Theodor Adorno's Aesthetic Theory is a vast labyrinth that anyone interested in modern aesthetic theory must at some time enter. Because of his immense difficulty of the same order as Derrida - Adorno's reception has been slowed by the lack of a comprehensive and comprehensible account of the intentions of his aesthetics. This is the first book to put Aesthetic Theory into context and outline the main ideas and relevant debates, offering readers a valuable guide through this huge, difficult, but revelatory work. Its extended argument is that, despite Adorno's assumptions of autonomism, cognitivism, and aesthetic modernism, his idea of artistic truth content offers crucial insights for contemporary philosophical aesthetics.
The eleven chapters are divided into three Context, Content, and Critique. The first part offers a brief biography, describes Adorno's debates with Benjamin, Brecht, and Lukacs, and outlines his philosophical program. The second part is an interpretation of Adorno's aesthetics, examining how he situates art in society, production, politics, and history and uncovering the social, political, and historical dimensions of his idea of artistic truth. The third part evaluates Adorno's contribution by confronting it with the critiques of Peter Burger, Frederic Jameson, and Albrecht Wellmer.
Lambert Zuidervaart is Professor of Philosophy Emeritus at the Institute for Christian Studies in Toronto. He is the author of Adorno's Aesthetic Theory (MIT Press), Artistic Truth, Social Philosophy after Adorno, Religion, Truth, and Social Transformation, and other books.
Aesthetic Theory is a tough nut to crack. Adorno’s style of writing, the dialectic method, the depth of his philosophical and artistic understanding and the approach to art and philosophy create a complexity that can seem to border on the impenetrable. Zuiderwaart’s Adorno’s Aesthetic Theory: The Redemption of Illusion does a yeoman’s task of guiding the reader through the conceptual and rational complexities of Aesthetic Theory that sustains the complexity while providing a deeper insight into Adorno’s approach to art.
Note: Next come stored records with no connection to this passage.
First-principles data

ωB97M-V//PBE0-D3(BJ) gives gaseous Cr(C2Me2)(CO)5 (C2Me2: 2-butyne) a ground-state spin multiplicity, M = 2S + 1 of 1.

ωB97M-V//ωB97X-D3(BJ) predicts that gaseous VOCl (name: chlorooxovanadium) has a spin multiplicity of the lowest electronic state of 3.

ωB97M-V//ωB97X-D3(BJ) gives gaseous CoFCl (name: chlorofluorocobalt) a spin multiplicity of the lowest electronic state of 4.

ωB97M-V//PBE0-D3(BJ) predicts that gaseous Cr(Me-amd)3 (Me-amd: N,N'-dimethylacetamidinato) has a ground-state spin multiplicity, M = 2S + 1 of 4.

ωB97M-V//PBE0-D3(BJ) predicts that gaseous V(iBu)Cl3 has a ground-state spin multiplicity, M = 2S + 1 of 2.

ωB97M-V//ωB97X-D3(BJ) predicts that gaseous AlCl(SH)⁻ (anion of: chloro(sulfanyl)aluminium) has a spin multiplicity of the lowest electronic state of 1.

ωB97M-V//ωB97X-D3(BJ) gives gaseous HfO(OH)⁻ (anion of: hydroxooxohafnium) a spin multiplicity of the lowest electronic state of 1.

ωB97M-V//ωB97X-D3(BJ) gives gaseous PdCpF⁻ (anion of: (cyclopentadienyl)fluoropalladium) a spin multiplicity of the lowest electronic state of 2.

ωB97M-V//ωB97X-D3(BJ) predicts that gaseous TiF2(NH2)⁺ (cation of: amidodifluorotitanium) has a spin multiplicity of the lowest electronic state of 1.

ωB97M-V//ωB97X-D3(BJ) predicts that gaseous Nb(NtBu)(NEt2)2⁺ (rearranged, cation of: (tert-butylimido)bis(diethylamido)niobium) has a spin multiplicity of the lowest electronic state of 1.

ωB97M-V//ωB97X-D3(BJ) gives gaseous FeF2(CO)2 (name: dicarbonyldifluoroiron) a spin multiplicity of the lowest electronic state of 5.

ωB97M-V//ωB97X-D3(BJ) gives gaseous MoH(OH)Cl3 a spin multiplicity M of the ground electronic state of 2.

ωB97M-V//ωB97X-D3(BJ) predicts that gaseous RuCl⁺ (cation of: ruthenium monochloride) has a spin multiplicity of the lowest electronic state of 5.

ωB97M-V//ωB97X-D3(BJ) gives gaseous MoCl⁺ (cation of: molybdenum monochloride) a spin multiplicity of the lowest electronic state of 5.

ωB97M-V//ωB97X-D3(BJ) gives gaseous AlCpH⁻ (rearranged, anion of: (cyclopentadienyl)hydridoaluminium) a spin multiplicity of the lowest electronic state of 1.

ωB97M-V//ωB97X-D3(BJ) gives gaseous Fe(OH)⁻ (anion of: hydroxoiron) a spin multiplicity of the lowest electronic state of 5.

ωB97M-V//ωB97X-D3(BJ) predicts that gaseous Si(OEt)⁻ (anion of: ethoxosilicon) has a spin multiplicity of the lowest electronic state of 3.

ωB97M-V//ωB97X-D3(BJ) gives gaseous Rh(PF3)⁻ (anion of: (trifluorophosphine)rhodium) a spin multiplicity of the lowest electronic state of 1.

ωB97M-V//PBE0-D3(BJ) gives gaseous MoCpMe(CO)3 a ground-state spin multiplicity, M = 2S + 1 of 1.

ωB97M-V//ωB97X-D3(BJ) predicts that gaseous Rh(acac)(cod)⁺ (cation of: (acetylacetonato)(1,5-cyclooctadiene)rhodium) has a spin multiplicity of the lowest electronic state of 2.

ωB97M-V//ωB97X-D3(BJ) predicts that gaseous TeO2Cl⁺ (rearranged, cation of: chlorodioxotellurium) has a spin multiplicity of the lowest electronic state of 1.

ωB97M-V//ωB97X-D3(BJ) gives gaseous As(CF3)⁻ (anion of: (trifluoromethyl)arsenic) a spin multiplicity of the lowest electronic state of 2.

ωB97M-V//ωB97X-D3(BJ) gives gaseous Sc(SH)⁻ (anion of: (sulfanyl)scandium) a spin multiplicity of the lowest electronic state of 2.

ωB97M-V//ωB97X-D3(BJ) predicts that gaseous RhI⁺ (cation of: rhodium monoiodide) (remark: a ground state's spin is unsure) has a spin multiplicity of the lowest electronic state of 4.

The difficulty in reviewing this guidance is that there is no unproblematic lynchpin that will reveal Adorno’s approach. Zuidewaart uses the concept of truth in Art, and lays out the approaches Adorno takes to unpack the experience of truth in Art, the role of philosophy in uncovering this truth, and the resistance of art to incorporation into a philosophical body of truth. In the process, we get insight into key concepts for Adorno’s approach to art, including its dialectics of production, its social and historical situatedness, its critical and negative content and its relationship to philosophy. The book ends with assessing the limits of Adorno’s aesthetics over against later version steeped in critical theory and postmodernism, while showing the limits of these interpretive approaches relative to Adorno’s concept of truth.
This is an accessible work, sufficiently exegetical to be of value to someone first approaching Adorno, as well as for someone who has a greater depth of knowledge.